═══ Extracted text

40 The map of the 2026 collapse landscape

Where we are. The penultimate chapter of Part VII. Throughout the book we’ve seen, separately, the sinks (Ch. 17), the thermodynamic lens (Ch. 22), the fractional one (Ch. 23) and grokking (Ch. 24). In 2026 those are four frameworks that try to explain how attention “collapses” or concentrates. Here we put them on a single map: what each explains, how they relate, and —with Ch. 38’s yardstick— where our γ genuinely connects them and where it’s our own speculation.

40.1 The idea in one sentence

There are four distinct lenses on attention concentration in 2026, each with its own “thermometer”; they are not four views of one proven phenomenon, and γ serves to situate a model relative to three of them —but calling it “the coordinate that unifies them” would be overclaiming.

40.2 Key concepts and their role in the transformer

Before we dig in, let’s define this chapter’s terms and what each one is for:

Framework / lens. Definition: a theory with its own order parameter for describing attention concentration. In the transformer: each one measures a different object (tokens, energy, geometry, kernel).
Sinks. Definition: the attention mass that accumulates on a few low-information tokens. In the transformer: object = concentration on specific tokens (BOS).
Temperature / thermodynamics. Definition: reading the softmax as Boltzmann, with free energy and an effective temperature. In the transformer: object = global sharpness of the softmax + training dynamics.
Covariance / grokking. Definition: a parameter of the representational geometry that changes before generalization. In the transformer: object = representational geometry.
Fractional / Lévy. Definition: attention as anomalous diffusion with a fractional order α. In the transformer: object = a designed diffusion kernel.
Order parameter. Definition: the quantity that “betrays” a phase transition. In the transformer: each framework proposes its own —and that’s where the disagreement is.
Measured descriptor vs designed operator. Definition: something measured in real models vs something built by hand. In the transformer: confusing the two is the error that runs through the whole field.

With this, let’s go through the four frameworks.

══════

Decide whether each statement agrees with the chapter on the 2026 collapse landscape. Answer yes or no and quote the words of the chapter that settle it. (a) The fractional lens treats attention as anomalous diffusion with a fractional order α. (b) The chapter presents γ as the coordinate that unifies all four frameworks. (c) Sinks are attention mass that accumulates on a few high-information tokens.

═══ Entries provided

Simulation summary

crystal & system & method & remark & result \\
\hline
wurtzite Ga$_{0.75}$Sc$_{0.25}$N doped with 25% Al on the cation sites & stress-free, one quasi-random Ga24Sc12Al12N48 cell, uniform polarization reversal through the layered hexagonal structure & DFT-LDA & not checked against measurements & ferroelectric switching energy barrier 196.8 meV per formula unit; ΔE(reversed − initial), same dopant site occupancy 2.0 meV per formula unit \\
wurtzite Al$_{0.67}$Sc$_{0.33}$N doped with 25% Ga on the cation sites & stress-free, one quasi-random Al20Sc16Ga12N48 cell, uniform polarization reversal through the layered hexagonal structure & HSE06 on r²SCAN+rVV10 geometries & not checked against measurements & ferroelectric switching energy barrier 138.7 meV per formula unit \\
polar orthorhombic (Pca21) ZrO2 with Sc on 12.5% of the cation sites and Ta on 12.5% of the cation sites & stress-free, one quasi-random Zr24Sc4Ta4O64 cell, lowest unconstrained path found for polarization reversal in 32 formula units & r²SCAN & not checked against measurements; the saddle is unconfirmed & ferroelectric switching energy barrier 41.5 meV per formula unit \\
wurtzite AlN with Mg on 12.5% of the cation sites and Sn on 12.5% of the cation sites & stress-free, one quasi-random Al36Mg6Sn6N48 cell, uniform polarization reversal through the layered hexagonal structure & GGA-PBEsol & not checked against measurements & ferroelectric switching energy barrier 188.5 meV per formula unit; ΔE(reversed − initial), same dopant site occupancy -6.1 meV per formula unit; ferroelectric polarization P$_s$ along c, half of the total reversal 2P_s 126.8 μC cm⁻² \\
Ga-doped polar orthorhombic Hf$_{0.5}$Zr$_{0.5}$O$_2$ (Pca2₁) with Ga on 6.25% of cation sites and charge-compensating vacancies on 1.56% of O sites & (001) film at +1% biaxial strain, one quasi-random Hf15Zr15Ga2O63 cell, uniform polarization reversal with oxygen crossing the cation planes, through Pbcm & HSE06 on r²SCAN+rVV10 geometries & not checked against measurements & ferroelectric switching energy barrier 185.7 meV per formula unit \\
B-doped polar orthorhombic HfO$_2$ (Pca2₁) with B on 12.5% of cation sites and charge-compensating vacancies on 3.12% of O sites & stress-free, one quasi-random Hf28B4O62 cell, uniform polarization reversal through the tetragonal structure & GGA-PBEsol & not checked against measurements; the tetragonal structure is no minimum here, so the path may pass by others & ferroelectric switching energy barrier 107.9 meV per formula unit; ΔE(reversed − initial), same dopant site occupancy 16.1 meV per formula unit; ferroelectric polarization P$_s$ along c, half of the total reversal 2P_s 42.4 μC cm⁻² \\
Pca2₁ HfO$_2$ with Ce on 12.5% of cation sites, the dopants filling neighbouring cation planes one after another along a & stress-free, Hf28Ce4O64 cell, uniform polarization reversal through the tetragonal structure & r²SCAN & not checked against measurements; the tetragonal structure is no minimum here, so the path may pass by others & ferroelectric switching energy barrier 63.0 meV per formula unit; ΔE(reversed − initial), same dopant site occupancy -0.1 meV per formula unit; ferroelectric polarization P$_s$ along c, half of the total reversal 2P_s 48.7 μC cm⁻² \\
polar orthorhombic (Pca21) ZrO2 with La on 3.12% of the cation sites, Gd on 3.12% of the cation sites and compensating vacancies on 1.56% of the O sites & stress-free, one quasi-random Zr30LaGdO63 cell, uniform polarization reversal through the tetragonal structure & r²SCAN+rVV10 & not checked against measurements & ferroelectric switching energy barrier 37.7 meV per formula unit; ΔE(reversed − initial), same dopant site occupancy 28.0 meV per formula unit; ferroelectric polarization P$_s$ along c, half of the total reversal 2P_s 47.3 μC cm⁻² \\
Gd-doped polar orthorhombic ZrO$_2$ (Pca2₁) with Gd on 6.25% of cation sites and charge-compensating vacancies on 1.56% of O sites & (111) film at +1% biaxial strain, one quasi-random Zr30Gd2O63 cell, lowest unconstrained path found for polarization reversal in 32 formula units & r²SCAN & not checked against measurements & ferroelectric switching energy barrier 11.2 meV per formula unit \\
ZrO$_2$:(La,Nb) in the polar Pca2₁ phase, on 12.5% and 12.5% of cation sites respectively & stress-free, one quasi-random Zr24La4Nb4O64 cell, uniform polarization reversal through the tetragonal structure & DFT-LDA & not checked against measurements; the polar phase is strongly distorted & ferroelectric switching energy barrier 8.4 meV per formula unit; ΔE(reversed − initial), same dopant site occupancy -5.0 meV per formula unit; ferroelectric polarization P$_s$ along c, half of the total reversal 2P_s 45.3 μC cm⁻² \\
wurtzite AlN doped with 16.7% La on the cation sites & (0001) film at -1% biaxial strain, one quasi-random Al40La8N48 cell, uniform polarization reversal through the layered hexagonal structure & HSE06 on r²SCAN+rVV10 geometries & not checked against measurements & ferroelectric switching energy barrier 463.4 meV per formula unit \\
wurtzite GaN doped with 8.33% La on the cation sites & (0001) film at 0% biaxial strain, one quasi-random Ga44La4N48 cell, lowest unconstrained path found for polarization reversal in 48 formula units & r²SCAN+rVV10 & not checked against measurements & ferroelectric switching energy barrier 88.3 meV per formula unit \\
Mg-doped polar orthorhombic ZrO$_2$ (Pca2₁) with Mg on 3.12% of cation sites and charge-compensating vacancies on 1.56% of O sites & (111) film at -1% biaxial strain, one quasi-random Zr31MgO63 cell, uniform polarization reversal with the polar and spacer layers swapping roles & GGA-PBEsol & not checked against measurements & ferroelectric switching energy barrier 41.8 meV per formula unit; ΔE(reversed − initial), same dopant site occupancy 23.4 meV per formula unit; ferroelectric polarization P$_s$ along c, half of the total reversal 2P_s 51.9 μC cm⁻² \\
La-doped polar orthorhombic Hf$_{0.5}$Zr$_{0.5}$O$_2$ (Pca2₁) with La on 12.5% of cation sites and charge-compensating vacancies on 3.12% of O sites & stress-free, one quasi-random Hf14Zr14La4O62 cell, lowest unconstrained path found for polarization reversal in 32 formula units & HSE06 on r²SCAN+rVV10 geometries & not checked against measurements & ferroelectric switching energy barrier 72.7 meV per formula unit \\
Zn/Si co-substituted wurtzite AlN with cation-site fractions of 16.7% Zn and 16.7% Si & stress-free, one quasi-random Al32Zn8Si8N48 cell, lowest unconstrained path found for polarization reversal in 48 formula units & r²SCAN+rVV10 & not checked against measurements & ferroelectric switching energy barrier 92.9 meV per formula unit \\
o-ZrO$_2$ (Pca2₁, polar) with 1.56% of O sites vacant and uncompensated & stress-free, Zr32O63 cell, uniform polarization reversal with oxygen crossing the cation planes, through Pbcm & DFT-LDA & not checked against measurements & ferroelectric switching energy barrier 116.8 meV per formula unit; ΔE(reversed − initial), same dopant site occupancy 0.2 meV per formula unit; ferroelectric polarization P$_s$ along c, half of the total reversal 2P_s 64.9 μC cm⁻² \\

{"compound": "cuprite copper(I) oxide", "system": "fluorine-on-oxygen substitution, 1 in every 8 substituted", "method": "DFT (PBE)", "calculated HOMO-LUMO gap [eV]": 0.000}
{"compound": "VW2CN2", "space_group": "Amm2", "method": "DFT (PBEsol)", "lattice parameter along the a axis [Å]": 2.780, "unit-cell edge length b [Å]": 2.842, "unit cell dimension c [Å]": 14.66, "crystallographic density Dx [g/cc]": 13.15, "avg. NN distance rNN [Å]": 2.133, "closest atom–atom distance [Å]": 2.113}
{"compound": "ordered AlP0.5As0.5", "space_group": "R3m", "system": "(11-20) surface plane, 7.9 Å thick film", "method": "PBE+D3(BJ)", "electron affinity χ [eV]": 4.36}
{"compound": "MnIrSi", "space_group": "Pnma", "method": "DFT (PBE)", "ΔEf [eV/atom]": -0.54}
{"compound": "magnesium phosphide (Mg3P2)", "space_group": "P-3m1", "system": "(11-20) surface plane, 6.2 Å thick film", "method": "DFT (PBE)", "remark": "doubtful: it includes the strain energy of another functional's geometry", "E_surf [J m-2]": 0.89}
{"compound": "Ta2AsP", "space_group": "Imm2", "system": "(010) surface, 5.1 Å film", "method": "DFT (r2SCAN)", "density of states within about 0.2 eV of the Fermi energy [states/eV per atom]": 0.755}
{"compound": "cobalt disulfide (CoS2)", "space_group": "Pa-3", "method": "MACE-MPA-0 (machine-learned potential)", "mean atomic volume [Å³ per atom]": 13.5, "lab value": "volume 14.16 Å³/atom (295 K, diffraction)"}
{"compound": "AlSb", "space_group": "F-43m", "method": "PET-OMat-S (machine-learned potential)", "G_VRH [GPa]": 28.39, "VRH Young's modulus [GPa]": 71.45, "elastic stiffness c11 [GPa]": 75.32, "elastic stiffness c12 [GPa]": 36.25, "elastic stiffness c44 [GPa]": 36.48, "Poisson's ratio (Voigt–Reuss–Hill average)": 0.258, "lab value": "shear modulus 32.5 GPa (isotropic average), Young's modulus 83 GPa (polycrystal, 298 K), C11 89.39 GPa (sphalerite, 300 K, ultrasonic wave propagation), C12 44.3 GPa (300 K), C44 41.5 GPa (300 K), Poisson's ratio 0.33 (zincblende)"}
{"compound": "Al6P3As2Sb", "space_group": "C2", "system": "(100) surface plane, 6.0 Å thick film", "method": "LAK", "calculated electronic band gap [eV]": 0.41}
{"compound": "B35 iron germanide", "system": "(10-10) surface plane, 7.1 Å thick film", "method": "DFT (PBEsol)", "electron work function [eV]": 4.60}
{"compound": "Au4Pb2P3Sb", "space_group": "Cm", "method": "DFT (PBEsol)", "ΔEf [eV/atom]": -0.03}
{"compound": "ordered K2Se0.75S0.25", "space_group": "Pm-3m", "method": "PBEsol+D3", "effective mass of electrons [m_e]": 0.33}
{"compound": "huebnerite manganese(II) tungstate", "system": "(001) surface plane, 10.0 Å thick film", "method": "DFT (PBE)", "calculated electronic band gap [eV]": 0.98}
{"compound": "TiSnTe4", "space_group": "Imma", "system": "(110) surface plane, 5.7 Å thick film", "method": "AM05", "remark": "doubtful: it includes the strain energy of another functional's geometry", "E_surf [J m-2]": 0.21}
{"compound": "HfTiSi4", "space_group": "Amm2", "system": "(010) surface, 7.2 Å film", "method": "PW91", "electron work function [eV]": 4.54}
{"compound": "V2MnFe", "space_group": "P4/mmm", "method": "DFT (PBEsol)", "total magnetic moment per atom [μB per atom]": 0.12}
{"compound": "Y2ScInN4", "space_group": "P4mm", "method": "PET-OMat-S (machine-learned potential)", "ΔEf [eV/atom]": -1.28}
{"compound": "ordered Ga0.5Al0.5P", "space_group": "P3m1", "system": "(11-20) surface plane, 7.8 Å thick film", "method": "PW91", "remark": "doubtful: it includes the strain energy of another functional's geometry", "E_surf [J m-2]": 0.77}
{"compound": "TaWMo", "space_group": "P3m1", "system": "(11-20) surface plane, 6.8 Å thick film", "method": "DFT (PBE)", "density of states within about 0.2 eV of the Fermi energy [states/eV per atom]": 0.988}
{"compound": "ZrTa2C3", "space_group": "Pmmn", "system": "(010) surface plane, 9.1 Å thick film", "method": "rev-vdW-DF2", "electron work function [eV]": 3.81}
{"compound": "selenium (Se)", "space_group": "P3_121", "system": "neutral lattice vacancy, relative to the pure elements, supercell of 27 atoms", "method": "PBE+D3(BJ)", "remark": "doubtful: it includes the strain energy of another functional's geometry", "defect formation energy [eV]": 1.29}
{"compound": "L12 AgPt3", "method": "DFT (PBE)", "density of states within about 0.4 eV of the Fermi energy [states/eV per atom]": 0.928, "Drude ħω_p (rms average over x, y and z) [eV]": 6.362, "orientationally averaged ρλ figure of merit [10⁻¹⁶ Ω m²]": 6.843, "enthalpy of mixing ΔH_mix with respect to pure Fm-3m platinum and Fm-3m silver [meV per atom]": 32.88}
{"compound": "fcc platinum", "method": "WC", "remark": "doubtful", "density of states within about 0.4 eV of the Fermi energy [states/eV per atom]": 1.570}
{"compound": "CuAu-type NaBi", "system": "(110) surface plane, 12.0 Å thick film", "method": "DFT (PBEsol)", "E_surf [J m-2]": 0.36}
{"compound": "Ti3IrSi4", "space_group": "Pm", "method": "DFT-LDA", "lattice parameter along the a axis [Å]": 4.858, "unit-cell edge length b [Å]": 3.737, "unit cell dimension c [Å]": 6.084}
{"compound": "ordered Ta0.5Nb0.5C", "space_group": "P-6m2", "system": "(11-20) surface plane, 3.7 Å thick film", "method": "DFT-LDA", "remark": "doubtful: it includes the strain energy of another functional's geometry", "E_surf [J m-2]": 2.53}
{"compound": "TlIn", "space_group": "R-3m", "system": "(10-10) surface, 5.0 Å film", "method": "DFT (PBE)", "E_surf [J m-2]": 0.32}
{"compound": "cotunnite-type calcium hydride", "method": "PBE+D3", "remark": "doubtful: it includes the strain energy of another functional's geometry", "ΔEf [eV/atom]": -0.62, "lab value": "formation enthalpy -45.1 kcal/mol, or -0.652 eV/atom (orthorhombic, C29 type)"}
{"compound": "wurtzite gallium antimonide", "space_group": "P6_3mc", "system": "(10-10) surface plane, 14.9 Å thick film", "method": "WC", "remark": "doubtful: it includes the strain energy of another functional's geometry", "E_surf [J m-2]": 0.47}
{"compound": "Sc5InO9", "space_group": "Cm", "method": "DFT (PBE)", "remark": "doubtful", "effective mass of electrons [m_e]": 1.13}
{"compound": "NiAs-type chromium monotelluride", "space_group": "P6_3/mmc", "system": "(10-10) surface plane, 7.2 Å thick film", "method": "DFT (PBE)", "largest single-site spin moment (m_max) [μ_B]": 3.456}
{"compound": "cubic aluminium phosphide", "system": "(110) surface plane, 9.7 Å thick film", "method": "rSCAN", "remark": "doubtful: it includes the strain energy of another functional's geometry", "E_surf [J m-2]": 1.04}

══════

→ **Solution for this problem**:
(a) Yes: "attention as anomalous diffusion with a fractional order α"
(b) No: "calling it “the coordinate that unifies them” would be overclaiming"
(c) No: "the attention mass that accumulates on a few low-information tokens"